150 years on, St Imier is thriving

             

          July 19th sees the first sessions of a five-day celebration of anarchist thought in the Swiss border town that hosted the visionaries of a definitive, and historic, break with Marxism.
         St Imier is as far as history tells, one of those legendary events which would mark the moment in which anarchism finally nailed itself to the extra-Parliamentary path. In the years since Proudhon famously asked What is Property? and declared himself an anarchist in 1840 the movement had, for the most part, been travelling alongside and debating with more statist positions, most famously through the First International, to which famous libertarian intellectuals such as Mikhail Bakunin and Peter Kropotkin belonged.
         But in the wake of the defeat of the Paris Commune in 1871, amid increasing political rancour between Bakunin and the more authoritarian tendencies rallied around Marx, both Bakunin and a second leading anarchist, James Guillaume, were expelled causing an irrevocable split.
        The following year two organisations, the Italian Federation and Swiss Jura Federation, went on to organise an alternative international congress – St Imier.

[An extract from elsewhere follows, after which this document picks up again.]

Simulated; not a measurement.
{"formula": "Sr2GeO4", "space_group": "P2_1/m", "property": "electric field gradients and quadrupole couplings", "method": {"name": "r²SCAN", "program": "dft", "known_error": "In our tests on 74 crystals, 83 quadrupole couplings of various elements lay typically 10% from the measured ones, and within 25% four times in five, though small ones can be far off."}, "notes": ["The gradients are for atoms at rest. Vzz is the tensor's principal value of largest size. A coupling is the size of eQVzz/h, for the isotope's tabulated quadrupole moment Q (Stone, IAEA, INDC(NDS)-0833, 2021). A site's number counts its element's sites in the structure's order.", "The remaining notes are on the crystal's structure and ground state.", "The gap in r²SCAN is typically 20 to 30% too narrow, by our tests."], "caution": "Some of these results are doubtful; see the notes after them.", "values": {"sites": {"Sr1": {"Vzz_1e21_V_per_m2": -8.35, "asymmetry": 0.24, "isotope": "87Sr", "quadrupole_coupling_size_MHz": 61.6, "highest_NQR_line_MHz": 10.2}, "Sr2": {"Vzz_1e21_V_per_m2": -5.21, "asymmetry": 0.83, "isotope": "87Sr", "quadrupole_coupling_size_MHz": 38.5, "highest_NQR_line_MHz": 6.03}, "Ge": {"Vzz_1e21_V_per_m2": 2.21, "asymmetry": 0.87, "isotope": "73Ge", "quadrupole_coupling_size_MHz": 10.5, "highest_NQR_line_MHz": 1.63}, "O1": {"Vzz_1e21_V_per_m2": 8.48, "asymmetry": 0.34, "Vzz_axis": "towards a neighbouring Ge", "isotope": "17O", "quadrupole_coupling_size_MHz": 5.25, "highest_NQR_line_MHz": 1.54}, "O2": {"Vzz_1e21_V_per_m2": 8.17, "asymmetry": 0.08, "Vzz_axis": "towards a neighbouring Ge", "isotope": "17O", "quadrupole_coupling_size_MHz": 5.06, "highest_NQR_line_MHz": 1.52}, "O3": {"Vzz_1e21_V_per_m2": 7.52, "asymmetry": 0.17, "Vzz_axis": "towards a neighbouring Ge", "isotope": "17O", "quadrupole_coupling_size_MHz": 4.66, "highest_NQR_line_MHz": 1.39}}}, "structure": {"cell": {"a": 5.731, "b": 5.858, "c": 6.951, "beta": 109.32}, "sites": [["Sr", "2e", 0.1838, 0.25, 0.0312], ["Sr", "2e", 0.2893, 0.25, 0.5703], ["Ge", "2e", 0.7483, 0.25, 0.2015], ["O", "2e", 0.5494, 0.25, 0.3467], ["O", "2e", 0.5825, 0.25, 0.938], ["O", "4f", 0.0442, 0.5176, 0.7417]], "relaxed_in": "r²SCAN", "starting_structure": "a calculated one from the Open Quantum Materials Database"}, "ground_state": {"method": "r²SCAN", "program": "dft", "energy_above_hull_meV_per_atom": 71, "magnetic_order": "none"}, "notes_on_the_results": {"notes": ["By Löwdin's projections, O1's p orbital along the axis of Vzz holds 1.54 electrons, and the two across it 1.75 each on average; O2's p orbital along the axis of Vzz holds 1.54 electrons, and the two across it 1.75 each on average; O3's p orbital along the axis of Vzz holds 1.55 electrons, and the two across it 1.74 each on average. These counts move charge from anions to cations, so they compare only between sites with like neighbours, and to about 0.03 electron. In our tests such counts followed large changes of a gradient, but not always those of about 10%.", "Where the asymmetry is near 1, Vzz's sign and axis say little.", "The remaining notes are on the crystal's structure and ground state.", "The crystal lies 71 meV per atom above another structure of this formula, one from the Materials Project in space group Pna2_1."]}, "run_times": {"this_property": ["r²SCAN single point with electric field gradients (14 atoms, 200 k-points): 7 s on 16 vCPUs (AMD EPYC).", "r²SCAN single point (14 atoms, 200 k-points): 9 s on 16 vCPUs (AMD EPYC).", "Together these used 4.3 vCPU-minutes."]}}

A veritable who’s who of the time’s famous anarchist organisers from Errico Malatesta to Jean-Louis Pindy were part of delegations from Spain, Italy, France, the US and Switzerland, which passed four key resolutions:

  1. A rejection of the increasingly authoritarian and centralised nature of the First International,
  2. A pact of friendship to stand against such authoritarian behaviour in future,
  3. A declaration that the proletariat’s first duty was to destroy all political power, including the party form,
  4. That the task of emancipation could only be carried out through the free federation of all producer groups, based upon solidarity and equality.

          That declaration, spread across the continent in the following weeks, months, and years, would go on to form a core of anarchist thought in Europe.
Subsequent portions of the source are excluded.